Initiation – Clutch Kick


Clutch kick entries are the bread and butter of the under powered and newbie drifters. It is a very basic but also very versatile technique even at higher levels.  Based on the strength of a kick, entry angles can be greatly modulated. Generally speaking, clutch kick entries are used in a situation where you aren’t going fast enough for the corner and/or can stand to gain speed (ebrake entries are generally for when you’re going too fast). This article will only cover this topic in reference to its use as drift entries.

Here is a video of Masashi Yokoi in Seattle performing this technique (1:00-1:10)

How To

  • Go fast
  • Press in clutch
  • Turn in
  • Rev up motor
  • Dump clutch
  • Modulate gas pedal

This is another one where things seem pretty simple. Turning in and clutching in can happen at the same time. Dumping the clutch can only happen after turning in. This is because pitching the car is required in order to tell the rear end of the car which side to slide out to. Otherwise, you’re doing a rolling burnout.

The usual mistake that happens with inexperienced drivers is either not enough throttle or letting off too gently on the clutch. Both will produce at best a skirp of the tires. Too much throttle will cause a spin. The modulation is in the variable amount of throttle to start the drift. More revs will make the rear hang out more, less revs will make the rear hand out less.

Clutch kick meter

Above is a general idea of what happens based on your clutch kick’s strength. This diagram has no direct correlation with your car’s rpm. The numbers are merely to show a spectrum and not anything to literally go by. Anyway, below a certain threshold, you will get a skirp out of the tires. Too much and the car will immediately spin. The squishy/nougaty center is when the rear comes out. At first, the distance between 20 and 80 on the diagram will feel more like 49 and 51. As driver skill improves, the ability to adjust how much the rear comes out will become simpler and more adjustable.

What’s Going On and Why

The short explanation is that the rear end is trying to pass the front end. When traction is lost in the rear, the side to side frictional force is lessened significantly. This allows it to move left or right depending on the current amount of momentum. With the front wheels pointed in either direction, this will cause the rear end to slide out. At this point, the rear end is still adding forward force to the car but the front isn’t. The rear of the car is now going faster than the front.

Key Concepts

The key assumption here is that the car is setup to even physically be able to do this. 315 width tires on a factory AE86 corolla will not spin tires. Tire pressures also play a large role. The higher the tire pressure, the less force is necessary to kick the rear end out a similar amount (to a point). Similarly, weight transfer into the corner greatly effects how much the rear comes out. You’ll see many FD drivers do a large manji before a corner to get the momentum then clutch kick as an entry.
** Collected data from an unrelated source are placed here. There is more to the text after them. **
Learned estimates of DFT results for known or invented materials.

When migration of the Fe interstitial in Fe2(PoO3)Cl2 in Pccn, no. 56 (ion charge: 2, path: the easiest) is calculated with ML-r2SCAN+rVV10 on a learned potential's paths, the migration barrier is 1.14 eV.
When MgSn2O5 in Cmcm, no. 63 is calculated with ML-r2SCAN, the mean electron effective mass is 0.30 electron masses.
When amorphous Ta0.9Tm0.1O2.4 on monolayer MoS2 is calculated with ML-r2SCAN with hybrid band edges (remark: a learned potential made the glass; this method failed a lab check; 4f levels left out), the electron barrier is 1.24 eV.
We ran ML-r2SCAN on a-Hf13.3Al11.8Si10La1.8O54.8N8.2 (remark: a learned potential made the glass) and found that its static dielectric constant is 12.2.
We ran ML-r2SCAN on Re8RuOs in Pm, no. 6 and found that its estimated band gap is 0.00 eV.
We ran ML-r2SCAN on a-Sr-Ge-La-O (cation ratio Sr:Ge:La = 67:29:4) (remark: a learned potential made the glass) and found that its formation energy is -2.83 eV/atom.
We ran ML-r2SCAN+rVV10 on α-Ta(111)/C49 ZrSi2(021), fit 4 (remark: this method failed a lab check) and found that its work of separation is 4.10 J/m².
When PbZrO3/PbTi0.5Zr0.5O3 on PbHf0.25Sn0.75O3(001) is calculated with an ML model of a dielectric-dependent hybrid + spin-orbit coupling (remark: this method failed a lab check), the electron barrier from the first layer into the second is -0.30 eV.
When PaRuI6 in P-31m, no. 162 is calculated with ML-r2SCAN+U+rVV10, the mean electron effective mass is 6.2 electron masses.
We ran ML-r2SCAN on Pd4InZn3 in R3, no. 146 and found that its plasma frequency is 5.84 eV.
When Zn4MnGa2Te8 in I-4m2 is calculated with ML-r2SCAN+rVV10, the estimated band gap is 1.38 eV.
When a-Al-Hf-Zr-O (cation ratio Al:Hf:Zr = 62:35:3) is calculated with ML-r2SCAN+rVV10 (remark: a learned potential made the glass), the formation energy is -3.43 eV/atom.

For newbies, the forcefulness of the kick (rpms) is the biggest factor in this technique assuming the clutch is released quickly.

Beginner Level Usage

This is my favorite technique for beginners. For the most basic instruction, you simply sit at a stop, turn the wheel full lock one direction, rev up the motor, and dump the clutch. Once you get that down, drive VERY slowly in a fairly tight circle and try a regular clutch kick. Repeat this until you can hold the circle and bring the car back under control. From there, simply do a larger circle and repeat.

The progression with this exercise is to teach the driver how much/hard to clutch kick and how to catch/modulate the basic drift. All of this is learned while sub 15mph to minimize hitting objects or flying off track into a wall. I’ve successfully used this to teach clutch kicking and how to understand understeer (another article for another time).

Intermediate Level Usage

Intermediate level drivers should learn to use this technique only when needed. I find many beginners use clutch kick entries for every entry because they are too timid to go faster and hand brake. Or they lack the power to go fast enough for the entry. Regardless, clutch kick entries are used when the corner ahead is open and fast. The simplest example is a banked oval. There isn’t enough run up to go fast enough and even if you did, a hand brake with insufficient speed will cause you to get sucked down into the lower rows of the bank.

Here’s Chris Ward at Wall NJ using this technique

On most regular tracks, a hand brake entry will suffice. With pro am levels getting very competitive, early entry regulations may require a clutch kick followed by a hand brake to elongate drifts enough. But at that point, the usage is personal preference.

Higher Level Usage

This is a level I do not have much experience with. I’ve found that pro drivers only use clutch kick entries ~30% of the time. Before tandems, I’ve seen drivers ask each other which entry type they use. This is because clutch kicking behind someone who is hand braking could cause a crash. So if you still want to clutch kick, you’ll want to give the car in front a little space.

Other than that, I find clutch kick entries are mostly used for banked ovals. Long beach is a hand brake entry, Atlanta is a hand brake entry, and Miami was usually a hand brake. On banks like Seattle or Irwindale that have decent run up, I’ve seen a mixture of both types. That isn’t to say that Wall NJ will always be a clutch kick entry.